BOCA RATON, Fla. – The Toronto Blue Jays have rarely issued incentive-based contracts in recent years, but they’re increasingly open to the possibility under new president Mark Shapiro.

“We’re going to keep all our options open,” interim general manager Tony LaCava said Thursday. “Under Mark the thought is there aren’t any absolutes and we’d try to look at each guy case by case.”

So what kind of player might merit an incentive-laden deal?

“Certain guys that maybe are coming off of injuries and it’s tough to place a value on them, you might want to consider doing something like that,” LaCava said.

Former GM Alex Anthopoulos typically avoided incentive-laden deals until he signed left-hander Johan Santana to a contract with performance bonuses last spring. Santana was coming off consecutive injury-plagued seasons at the time, so giving him a guaranteed contract would’ve been a risk.
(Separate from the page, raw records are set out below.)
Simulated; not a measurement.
{"formula": "CsHgSbTe3", "space_group": "Cmc2_1", "property": "effective masses", "method": {"name": "r²SCAN+rVV10 without spin–orbit coupling or phonons, as the bare bands' conductivity masses, averaged over each edge's carriers at 300 K", "program": "The DFT code and BoltzTraP2 26.3.1", "known_error": "In our tests against HSE06 with spin–orbit coupling, r²SCAN's mean masses were 8% off for the electrons of 12 semiconductors and 13% off for the holes of nine, which were mostly too light."}, "notes": ["A carrier's mass is the harmonic mean over directions.", "The distance to the next band is the least at one k-point, among the states within 0.1 eV of the edge.", "Spin–orbit coupling on its heavy atoms can change the masses markedly.", "Values are capped at 50 mₑ. A heavier mass is only rough, and the interpolation's noise can make it far too light.", "Coordinates of k are in the reciprocal axes of the conventional cell.", "The remaining notes are on the crystal's structure and ground state.", "Without spin–orbit coupling, a narrow gap in r²SCAN+rVV10 of a compound of Sb, Te, Hg or Tl can be too wide as well as too narrow."], "values": {"electron_mass_mₑ": 0.14, "electron_masses_by_direction_mₑ": {"along c": 0.049, "along a": 0.67, "along b": "over 50"}, "electron_density_of_states_mass_mₑ": 0.73, "effective_density_of_conduction_states_at_300_K_per_cm3": 1.6e+19, "conduction_bottom_at": "Γ", "distance_to_the_next_conduction_band_eV": 0.73, "hole_mass_mₑ": 0.39, "hole_masses_by_direction_mₑ": {"along a": 0.31, "along c": 0.35, "along b": 0.61}, "hole_density_of_states_mass_mₑ": 0.57, "effective_density_of_valence_states_at_300_K_per_cm3": 1.1e+19, "valence_top_at": "near k = (0.25, 0.04, 0)", "distance_to_the_next_valence_band_eV": 0.16}, "structure": {"cell": {"a": 4.517, "b": 16.417, "c": 11.837}, "sites": [["Cs", "4a", 0, 0.2514, 0], ["Hg", "4a", 0, 0.4469, 0.4952], ["Sb", "4a", 0, 0.0058, 0.7424], ["Te", "4a", 0, 0.0584, 0.5076], ["Te", "4a", 0, 0.3695, 0.2858], ["Te", "4a", 0, 0.376, 0.7115]], "relaxed_in": "r²SCAN+rVV10", "starting_structure": "a calculated one, made by putting other elements into a structure from the Materials Project or the Crystallography Open Database and relaxing it with the learned potential PET-OMat"}, "ground_state": {"method": "r²SCAN+rVV10", "program": "dft", "energy_above_hull_meV_per_atom": 0, "magnetic_order": "none"}, "notes_on_the_results": {"notes": ["Electrons, whose edge lies at Γ: 0.049 mₑ along c, 0.67 along a and 64 along b, with a harmonic mean of 0.14. Their density-of-states mass, with all bands and valleys, is 0.73 mₑ. At the edge's own wavevector, the next band lies 1.02 eV higher. Among the states within 0.1 eV of the edge, that vertical distance falls to about 0.73 eV."]}, "run_times": {"this_property": ["r²SCAN+rVV10 single point with band energies, 6 runs (12 atoms, 81 k-points): from 9 s (bands at 34 k-points) to 1.8 min (bands at 320 k-points) on 16 vCPUs, summing to 4.7 min.", "r²SCAN+rVV10 single point with band energies (12 atoms, 81 k-points, bands at 1 k-point): 35 s on 4 vCPUs (Intel Xeon).", "BoltzTraP2, band interpolation and Boltzmann transport (12 atoms, 3 bands, 703 irreducible k-points): 15 s on 4 vCPUs (AMD EPYC).", "Together these used 79 vCPU-minutes."]}}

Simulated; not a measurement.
{"formula": "LaIrIn2Bi", "space_group": "P4/mmm", "property": "Mössbauer parameters", "of": {"nucleus": "193Ir"}, "method": {"name": "r²SCAN+rVV10", "program": "our DFT code", "known_error": "In our tests its isomer shifts missed 7 measured ones by 0.12 mm/s on average, of a range of 2.5, but none was in an alloy."}, "notes": ["The parameters are for atoms at rest. They are calculated with harder PAW data than usual. Velocities are for the γ ray of 73 keV. The splitting has the sign of eQVzz, for the ground level's tabulated quadrupole moment Q of +751 mb (Stone, IAEA, INDC(NDS)-0833, 2021).", "The isomer shift is against Ir metal, from the density at the nucleus by a straight line that is fitted to the measured shifts of 7 sites. So few sites make the known error itself unsure, and five of them are complex ions, which we calculated in salts of our own choice. We have compared this nucleus's splitting with measurement in only one oxide, where they agreed.", "Spin–orbit coupling is left out, which can move the gradients at and beside Ir, In and Bi. In our tests it moved some heavy elements' by next to nothing, and Bi's in Bi₂Se₃ by over half.", "In our repeats, our DFT code's and VASP's largest splittings of this nucleus differed by over a quarter in 8 of 34 crystals."], "caution": "The crystal's structure or ground state is in some doubt; see the notes after the results.", "structure": {"cell": {"a": 5.136, "c": 5.435}, "sites": [["La", "1a", 0, 0, 0], ["Ir", "1b", 0, 0, 0.5], ["In", "2e", 0, 0.5, 0.5], ["Bi", "1c", 0.5, 0.5, 0]], "relaxed_in": "r²SCAN+rVV10", "starting_structure": "a calculated one from the Alexandria database"}, "values": {"sites": {"Ir": {"isomer_shift_mm_per_s": 1.29}}}, "ground_state": {"method": "r²SCAN+rVV10", "program": "our DFT code", "energy_above_hull_meV_per_atom": 134, "magnetic_order": "none"}, "notes_on_the_results": {"notes": ["By Löwdin's projections, Ir's d orbitals hold 8.21 electrons, and dxy + dx²−y² − (dxz + dyz)/2 − dz² is 0.00, with z along the axis of Vzz. These counts move charge from anions to cations, so they compare only between sites with like neighbours, and to about 0.03 electron. A positive imbalance makes Vzz more positive, but uneven p orbitals, which aren't counted, often outweigh it.", "The remaining notes are on the crystal's structure and ground state.", "Spin–orbit coupling takes the ground state's density of states at the Fermi level from 0.62 to 0.87 per eV per atom. So large a change may come from a sharp peak, and is then unreliable."]}, "run_times": {"this_property": ["Our DFT code, r²SCAN+rVV10 single point with electric field gradients (5 atoms, 2,816 k-points, 800 eV cutoff): 35 s on 16 vCPUs (AMD EPYC).", "Our DFT code, r²SCAN+rVV10 single point with electric field gradients (5 atoms, 1,296 k-points, 800 eV cutoff): 63 s on 4 vCPUs (AMD EPYC).", "Our DFT code, r²SCAN+rVV10 single point (5 atoms, 588 k-points): 18 s on 4 vCPUs (AMD EPYC).", "Together these used 15 vCPU-minutes."]}}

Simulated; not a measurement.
{"formula": "Sr2Rh3AgSn4", "space_group": "P-4m2", "property": "Bader charges", "method": {"name": "r²SCAN, with Bader's analysis of the density", "program": "our DFT code", "known_error": "In our tests on over 100 crystals, our DFT code's and VASP's mean charges of an element differed by 0.01 e in the median, and by about 0.3 e at most, in perchlorates, where our DFT code's match a calculation with all the electrons."}, "notes": ["Sites are numbered by element in the order of the structure's list, and are given only where an element's atoms differ by 0.05 e or more.", "A Bader charge is not an oxidation state: in a salt it's usually smaller, and in an alloy it also counts how the atoms share the space.", "Our own script averages the atoms' charges, and gives any maximum of the density on a bond between two like atoms of a non-metal or metalloid to those atoms.", "Electrons between the atoms, as in an electride, count as an atom's unless the density has a maximum there.", "The values leave out spin–orbit coupling."], "structure": {"cell": {"a": 4.658, "c": 10.579}, "sites": [["Sr", "2g", 0, 0.5, 0.2473], ["Rh", "1a", 0, 0, 0], ["Rh", "2g", 0, 0.5, 0.6229], ["Ag", "1b", 0.5, 0.5, 0], ["Sn", "1c", 0.5, 0.5, 0.5], ["Sn", "1d", 0, 0, 0.5], ["Sn", "2g", 0, 0.5, 0.8696]], "relaxed_in": "r²SCAN", "starting_structure": "a calculated one from the Alexandria database"}, "values": {"mean_charges_e": {"Sr": 1.42, "Rh": -1.01, "Ag": -0.46, "Sn": 0.16}, "charges_of_unlike_sites_e": {"Rh1": -0.84, "Rh2": -1.1, "Sn1": 0.25, "Sn2": 0.25, "Sn3": 0.08}, "mean_basin_volumes_Å3": {"Sr": 19.3, "Rh": 24.7, "Ag": 22.2, "Sn": 23.7}}, "ground_state": {"method": "r²SCAN", "program": "our DFT code", "energy_above_hull_meV_per_atom": 52, "magnetic_order": "none"}, "run_times": {"this_property": ["Our DFT code, r²SCAN single point with Bader charges (10 atoms, 384 k-points): 45 s on 4 vCPUs (AMD EPYC)."]}}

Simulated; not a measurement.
{"formula": "VFeAl12", "space_group": "Amm2", "property": "plasma frequency and Fermi velocity", "method": {"name": "r²SCAN", "program": "The DFT code and BoltzTraP2 26.3.1", "known_error": "In our tests on 28 metals, its plasma frequencies missed the measured ones by 13% in the median and were mostly too high, most of all in the magnets Fe and FeSn, at 1.7 and 2.6 times the measured."}, "notes": ["BoltzTraP2 interpolated the bands from 4125 irreducible k-points. The sums over the Fermi surface are at 300 K, without spin–orbit coupling. The plasma frequency is Drude's, unscreened. All electrons are taken to have one mean free path λ, which isn't calculated. Correlations that make electrons heavier are left out.", "These are the figures of the magnetic order that is given, and can change much with that order.", "The remaining notes are on the crystal's structure and ground state.", "r²SCAN puts the magnetic metals Cr, Fe and Co too low in energy beside many of their compounds, so one that has been made can seem unstable, most of all where that element is among its competing phases."], "caution": "The crystal's structure or ground state is in some doubt; see the notes after the results.", "values": {"plasma_frequency_eV": 2.53, "rms_fermi_velocity_1e5_m_per_s": 3.62, "resistivity_times_mean_free_path_1e-16_ohm_m2": 31.5, "lowest_plasma_frequency_eV": 2.28, "highest_plasma_frequency_eV": 2.77, "resistivity_times_mean_free_path_along_best_axis_1e-16_ohm_m2": 27.1, "resistivity_times_mean_free_path_along_worst_axis_1e-16_ohm_m2": 38.6}, "structure": {"cell": {"a": 8.859, "b": 7.549, "c": 6.461}, "sites": [["V", "2a", 0, 0, 0], ["Fe", "2b", 0.5, 0, 0.0814], ["Al", "4c", 0.1517, 0, 0.6736], ["Al", "4c", 0.3512, 0, 0.3917], ["Al", "4d", 0, 0.1877, 0.3246], ["Al", "4e", 0.5, 0.1821, 0.7496], ["Al", "8f", 0.2566, 0.1731, 0.033]], "relaxed_in": "r²SCAN", "starting_structure": "a guess, made by putting other elements into another crystal's structure, and relaxing or resizing it with learned potentials"}, "ground_state": {"method": "r²SCAN", "program": "dft", "energy_above_hull_meV_per_atom": 67, "magnetic_order": "antiferromagnetic"}, "notes_on_the_results": {"notes": ["The plasma frequency is 2.77 eV along c, 2.53 along a and 2.28 along b, with a root mean square of 2.53. On their own k-mesh, these sums have 0.29 states per eV and atom at the Fermi level.", "The resistivity times λ is 27.1 × 10⁻¹⁶ Ω m² along c, 30.8 along a and 38.6 along b, with a harmonic mean of 31.5.", "The remaining notes are on the crystal's structure and ground state.", "DFT often gives a metal weak moments that the real one lacks, so this one's may not be real."]}, "run_times": {"this_property": ["r²SCAN single point with band energies, 21 runs (28 atoms, 240 k-points, spin-polarised): from 53 s (bands at 42 k-points) to 3.0 min (bands at 515 k-points) on 16 vCPUs (AMD EPYC), summing to 45 min.", "BoltzTraP2, band interpolation and Boltzmann transport, 5 runs (28 atoms): from 3 s (20 bands, 42 irreducible k-points) to 25 s (20 bands, 1,512 irreducible k-points) on 4 vCPUs (AMD EPYC), summing to 42 s.", "BoltzTraP2, band interpolation and Boltzmann transport (28 atoms, 20 bands, 4,125 irreducible k-points): 1.7 min on 32 vCPUs (AMD EPYC).", "Together these used 13 vCPU-hours."]}}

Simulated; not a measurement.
{"formula": "BaAuZnSn2", "space_group": "I-4m2", "property": "plasma frequency and Fermi velocity", "method": {"name": "r²SCAN", "program": "The DFT code and BoltzTraP2 26.3.1", "known_error": "In our tests on 28 metals, its plasma frequencies missed the measured ones by 13% in the median and were mostly too high, most of all in the magnets Fe and FeSn, at 1.7 and 2.6 times the measured."}, "notes": ["BoltzTraP2 interpolated the bands from 957 irreducible k-points. The sums over the Fermi surface are at 300 K, without spin–orbit coupling. The plasma frequency is Drude's, unscreened. All electrons are taken to have one mean free path λ, which isn't calculated. Correlations that make electrons heavier are left out."], "values": {"plasma_frequency_eV": 4.73, "rms_fermi_velocity_1e5_m_per_s": 8.28, "resistivity_times_mean_free_path_1e-16_ohm_m2": 19.0, "lowest_plasma_frequency_eV": 4.42, "highest_plasma_frequency_eV": 4.88, "resistivity_times_mean_free_path_along_best_axis_1e-16_ohm_m2": 18.1, "resistivity_times_mean_free_path_along_worst_axis_1e-16_ohm_m2": 21.1}, "structure": {"cell": {"a": 4.813, "c": 11.347}, "sites": [["Ba", "2a", 0, 0, 0], ["Au", "2c", 0, 0.5, 0.25], ["Zn", "2d", 0, 0.5, 0.75], ["Sn", "4e", 0, 0, 0.3713]], "relaxed_in": "r²SCAN", "starting_structure": "a calculated one from the Alexandria database"}, "ground_state": {"method": "r²SCAN", "program": "dft", "energy_above_hull_meV_per_atom": 28, "magnetic_order": "none"}, "notes_on_the_results": {"notes": ["The plasma frequency is 4.88 eV in the ab plane and 4.42 along c, with a root mean square of 4.73. On their own k-mesh, these sums have 0.33 states per eV and atom at the Fermi level.", "The resistivity times λ is 18.1 × 10⁻¹⁶ Ω m² in the ab plane and 21.1 along c, with a harmonic mean of 19.0."]}, "run_times": {"this_property": ["r²SCAN single point with band energies, 5 runs (5 atoms, 400 k-points): from 18 s (bands at 65 k-points) to 50 s (bands at 320 k-points) on 4 vCPUs (AMD EPYC), summing to 3.1 min.", "r²SCAN single point with band energies, 2 runs (5 atoms, 400 k-points): 11 s (bands at 387 k-points) and 21 s (bands at 957 k-points) on 16 vCPUs (AMD EPYC).", "BoltzTraP2, band interpolation and Boltzmann transport, 4 runs (5 atoms, 4 bands): from 10 s (153 irreducible k-points) to 18 s (957 irreducible k-points) on 4 vCPUs (AMD EPYC), summing to 54 s.", "Together these used 24 vCPU-minutes."]}}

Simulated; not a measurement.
{"formula": "C3H6KNO5", "space_group": "P2_1/c", "property": "Bader charges", "method": {"name": "r²SCAN+rVV10, with Bader's analysis of the density", "program": "our DFT code", "known_error": "In our tests on over 100 crystals, our DFT code's and VASP's mean charges of an element differed by 0.01 e in the median, and by about 0.3 e at most, in perchlorates, where our DFT code's match a calculation with all the electrons."}, "notes": ["Sites are numbered by element in the order of the structure's list, and are given only where an element's atoms differ by 0.05 e or more.", "A Bader charge is not an oxidation state: in a salt it's usually smaller, and in an alloy it also counts how the atoms share the space.", "Our own script averages the atoms' charges, and gives any maximum of the density on a bond between two like atoms of a non-metal or metalloid to those atoms.", "The remaining notes are on the crystal's structure and ground state.", "The gap in r²SCAN+rVV10 is typically 20 to 30% too narrow, by our tests."], "structure": {"cell": {"a": 7.407, "b": 12.794, "c": 6.757, "beta": 105.12}, "sites": [["K", "4e", 0.0015, 0.1395, 0.1], ["C", "4e", 0.2983, 0.6715, 0.8908], ["C", "4e", 0.3573, 0.142, 0.5783], ["C", "4e", 0.4959, 0.6851, 0.021], ["O", "4e", 0.0296, 0.5654, 0.8183], ["O", "4e", 0.1936, 0.1769, 0.516], ["O", "4e", 0.2277, 0.7325, 0.7498], ["O", "4e", 0.2742, 0.0132, 0.0443], ["O", "4e", 0.4043, 0.07, 0.7101], ["N", "4e", 0.2066, 0.5894, 0.9381], ["H", "4e", 0.0584, 0.107, 0.6212], ["H", "4e", 0.2635, 0.5379, 0.0524], ["H", "4e", 0.3161, 0.0352, 0.9253], ["H", "4e", 0.3823, 0.5197, 0.638], ["H", "4e", 0.4794, 0.2317, 0.9487], ["H", "4e", 0.4826, 0.1456, 0.3309]], "relaxed_in": "r²SCAN+rVV10", "starting_structure": "a measured one from the Crystallography Open Database"}, "values": {"mean_charges_e": {"K": 0.89, "C": 1.08, "O": -1.18, "N": -0.76, "H": 0.42}, "charges_of_unlike_sites_e": {"C1": 1.55, "C2": 1.73, "C3": -0.03, "O1": -0.79, "O2": -1.28, "O3": -1.27, "O4": -1.27, "O5": -1.3, "H1": 0.63, "H2": 0.5, "H3": 0.62, "H4": 0.62, "H5": 0.08, "H6": 0.08}, "mean_basin_volumes_Å3": {"K": 19.5, "C": 6.0, "O": 16.9, "N": 12.2, "H": 3.4}}, "ground_state": {"method": "r²SCAN+rVV10", "program": "our DFT code", "energy_above_hull_meV_per_atom": 193, "magnetic_order": "none"}, "run_times": {"this_property": ["Our DFT code, r²SCAN+rVV10 single point with Bader charges (64 atoms, 60 k-points): 34 s on 16 vCPUs (AMD EPYC)."]}}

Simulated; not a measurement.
{"formula": "Zr2S3", "space_group": "R-3", "property": "Bader charges", "method": {"name": "r²SCAN, with Bader's analysis of the density", "program": "our DFT code", "known_error": "In our tests on over 100 crystals, our DFT code's and VASP's mean charges of an element differed by 0.01 e in the median, and by about 0.3 e at most, in perchlorates, where our DFT code's match a calculation with all the electrons."}, "notes": ["Sites are numbered by element in the order of the structure's list, and are given only where an element's atoms differ by 0.05 e or more.", "A Bader charge is not an oxidation state: in a salt it's usually smaller, and in an alloy it also counts how the atoms share the space.", "Our own script averages the atoms' charges, and gives any maximum of the density on a bond between two like atoms of a non-metal or metalloid to those atoms.", "Electrons between the atoms, as in an electride, count as an atom's unless the density has a maximum there."], "values": {"mean_charges_e": {"Zr": 1.91, "S": -1.27}, "charges_of_unlike_sites_e": {"Zr1": 1.92, "Zr2": 1.95, "Zr3": 1.88}, "mean_basin_volumes_Å3": {"Zr": 13.3, "S": 26.3}}, "structure": {"cell": {"a": 6.273, "c": 18.573}, "sites": [["Zr", "3a", 0, 0, 0], ["Zr", "3b", 0, 0, 0.5], ["Zr", "6c", 0, 0, 0.1685], ["S", "18f", 0.0019, 0.3376, 0.2504]], "relaxed_in": "r²SCAN", "starting_structure": "a guess, made by putting other elements into another crystal's structure, and relaxing or resizing it with learned potentials"}, "ground_state": {"method": "r²SCAN", "program": "our DFT code", "energy_above_hull_meV_per_atom": 46, "magnetic_order": "none"}, "notes_on_the_results": {"notes": ["The remaining notes are on the crystal's structure and ground state.", "The crystal lies 46 meV per atom above another structure of this formula, one built by analogy with a form of Zr₂Se₃, in space group C2/m."]}, "run_times": {"this_property": ["Our DFT code, r²SCAN single point with Bader charges (10 atoms, 448 k-points): 8 s on 16 vCPUs (AMD EPYC)."]}}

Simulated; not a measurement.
{"formula": "Sr4SnTe5", "space_group": "I4", "property": "Mössbauer parameters", "of": {"nucleus": "119Sn"}, "method": {"name": "r²SCAN+rVV10", "program": "dft", "known_error": "In our tests its isomer shifts missed 27 measured ones by 0.12 mm/s on average, and its splittings were typically a quarter off, and too large for tin(II)."}, "notes": ["The parameters are for atoms at rest. Velocities are for the γ ray of 23.87 keV. The splitting has the sign of eQVzz, for the excited level's tabulated quadrupole moment Q of −132 mb (Stone, IAEA, INDC(NDS)-0833, 2021).", "The isomer shift is against CaSnO₃ or SnO₂, from the density at the nucleus by a straight line that is fitted to the measured shifts of 27 sites. How well it ranks similar crystals hasn't been tested.", "Spin–orbit coupling is left out, which can move the gradients at and beside Sn and Te. In our tests it moved some heavy elements' by next to nothing, and Bi's in Bi₂Se₃ by over half.", "The remaining notes are on the crystal's structure and ground state.", "The gap in r²SCAN+rVV10 is typically 20 to 30% too narrow, by our tests."], "structure": {"cell": {"a": 10.467, "c": 6.631}, "sites": [["Sr", "8c", 0.0996, 0.3, 0], ["Sn", "2a", 0, 0, 0.4781], ["Te", "2a", 0, 0, 0.0229], ["Te", "8c", 0.0982, 0.2948, 0.4993]], "relaxed_in": "r²SCAN+rVV10", "starting_structure": "a guess, made by putting other elements into a known structure and scaling its cell"}, "values": {"sites": {"Sn": {"isomer_shift_mm_per_s": 3.73, "quadrupole_splitting_mm_per_s": 0.59, "Vzz_1e21_V_per_m2": -7.1, "asymmetry": 0, "Vzz_axis": "along c (towards a neighbouring Te)"}}}, "ground_state": {"method": "r²SCAN+rVV10", "program": "dft", "energy_above_hull_meV_per_atom": 23, "magnetic_order": "none"}, "notes_on_the_results": {"notes": ["By Löwdin's projections, Sn's valence shell holds 1.91 s and 1.77 p electrons, of which the p orbital along the axis of Vzz holds 0.63 electrons, and the two across it 0.57 each on average. These counts move charge from anions to cations, so they compare only between sites with like neighbours, and to about 0.03 electron. In our tests an imbalance of under 0.2 electron followed the gradient poorly. In a few test crystals an s electron was worth about +3.6 mm/s of shift, and a p electron −0.4."]}, "run_times": {"this_property": ["r²SCAN+rVV10 single point with electric field gradients (10 atoms, 108 k-points): 32 s on 4 vCPUs (AMD EPYC).", "r²SCAN+rVV10 single point (10 atoms, 108 k-points): 46 s on 4 vCPUs (AMD EPYC).", "Together these used 5.2 vCPU-minutes."]}}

At the same time, it’s considerably easier to obtain pitchers with real upside if you’re willing to talk incentives.

That’s not to say the Blue Jays are necessarily seeking that kind of deal, only that the possibility exists. At this stage, the Blue Jays remain in conversation with Marco Estrada’s agent in the hopes of bringing the right-hander back. They’ve also made contact with the representatives for a wide range of free agents and laid groundwork for a variety of trade possibilities.

Clearly, minor-league deals won’t be enough to replenish a Blue Jays rotation that could lose David Price, Mark Buehrle and Estrada to free agency. The Blue Jays are seeking two starters, maybe three.

If and when they do start looking at minor-league deals, they’ll be able to lean on Shapiro’s expertise. In recent years, the Cleveland Indians’ front office made up for misses such as Shaun Marcum and Daisuke Matsuzaka with successes such as Scott Kazmir, who thrived in Cleveland’s rotation in 2013 one year after pitching independent ball.

Should the Blue Jays look closely at candidates for incentive-laden deals, the following names could be considerations:

Rich Hill – Hill has hit free agency eight times in the last six years, but he hasn’t been this intriguing an option for a while. The left-hander posted a 1.55 ERA with 36 strikeouts in four starts for the Red Sox down the stretch.

Mat Latos – If Latos looks to rebuild value on a one-year deal, he could re-emerge as a top free agent starter a year from now. Teams are already showing interest in the right-hander, who doesn’t turn 28 until next month.

Joe Blanton – Blanton dominated in relief, posting a 2.04 ERA with 62 strikeouts and 12 walks in 57.1 innings. As Nick Ashbourne noted, that success makes him an intriguing buy-low candidate.

Trevor Cahill – Cahill’s another former Athletics starter who thrived in relief last year. The 27-year old posted a 2.12 ERA with 22 strikeouts in 17 innings for the Chicago Cubs.

It’s all just speculation for now, but at the very least those names illustrate that the possibilities are out there. The next step is the truly hard part: figuring out which players have the best chance of making good on those incentives.